Advocates: Don’t make changes to the state’s new bail law

Criminal justice reformers send letter urging leaders to stand firm.

A bail bonds office in Brooklyn near the Brooklyn House of Detention.

A bail bonds office in Brooklyn near the Brooklyn House of Detention. rblfmr/Shutterstock

A coalition of 60 criminal justice reform groups are sending an open letter to Gov. Andrew Cuomo and legislative leaders demanding that they don’t change the state’s newly enacted law limiting the use of cash bail.

“Make no mistake,” the letter reads, in part, “retreating from bail reform less than a week after it goes into effect because of predictable fearmongering will be a retreat from New York’s position as a leader in criminal justice reform and will embolden opponents who prefer the status quo.”

Signatories to the letter include the New York Civil Liberties Union, FWD.us, the Working Families Party and dozens of other groups that supported the pretrial reforms which passed as part of the state budget in April. But opponents became highly vocal before the law went into effect on Jan. 1, with Republicans, moderate Democrats, and prosecutors and judges of both parties saying it would make New York less safe. They’ve called for a repeal of the law, or at least changes to allow more defendants to be jailed pretrial, and the state’s top leaders have been listening. Cuomo and state Senate Majority Leader Andrea Stewart-Cousins have both said they would be open to reexamining the law. But Assembly Speaker Carl Heastie appears to be standing firmly behind the law as it was passed.

While a full repeal of the bill would be unlikely, more moderate fixes may be politically palatable. One proposed change, inspired by recent attacks on Jewish New Yorkers, would make it easier for judges to detain people accused of hate crimes before trial.

But Erin George, civil rights campaigns director with Citizen Action of New York, told City & State that the groups behind the letter aren’t open to negotiation.

“No rollbacks means no changes,” she said. “That means no additions of so-called predictions of dangerousness, no expanding the list of bail-eligible charges – and that includes additional legislation to include hate crimes as bail eligible – and no expansion of judicial discretion.”

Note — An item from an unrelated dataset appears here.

Learned estimates of DFT results for possibly hypothetical materials (not simulated directly):

Within ML-r2SCAN+D3, amorphous Sb21Se63S16 (remark: a learned potential made the glass) is found to have a formation energy of -0.03 eV/atom. Within ML-r2SCAN+D3, a-Ge27Te52Se21 (remark: a learned potential made the glass) is found to have a formation energy of 0.00 eV/atom. Within ML-r2SCAN meta-GGA, amorphous Sb89Al11 oxide (remark: a learned potential made the glass) is found to have a formation energy of -1.89 eV/atom. a-Ge12Si5Te71Se12 was studied in ML-r2SCAN+D3 (remark: a learned potential made the glass), where its formation energy equals 0.04 eV/atom.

potassium bismuth sulfide (space group C2/c) was studied in ML-r²SCAN+rVV10, where its modulus of rigidity (G) equals 12.0 GPa.
Within ML-r2SCAN, La₃Si₂Ti (space group Immm) is found to have a modulus of rigidity (G) of 31.5 GPa.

The advocacy groups have been under pressure to defend the law against an onslaught of cherry-picked stories about repeat offenders being released without bail.

They praised the law during a broader rally on criminal justice reforms at the state Capitol on Tuesday. And Democratic presidential candidate Elizabeth Warren tweeted in support of the law as written on Wednesday morning. Many of the same groups signed on to a similar open letter in November, asking Cuomo, Stewart-Cousins and Heastie to stand behind the yet-to-be implemented law.

“They won the war. They’re losing the peace,” said one Democratic Albany insider. “They seem to have packed up and moved.”

George defended the advocates’ work.

“Real New Yorkers remain in support of these laws,” she said. “And we continue to push out the positive, true narrative. We know that there’s a lot of fearmongering happening right now.”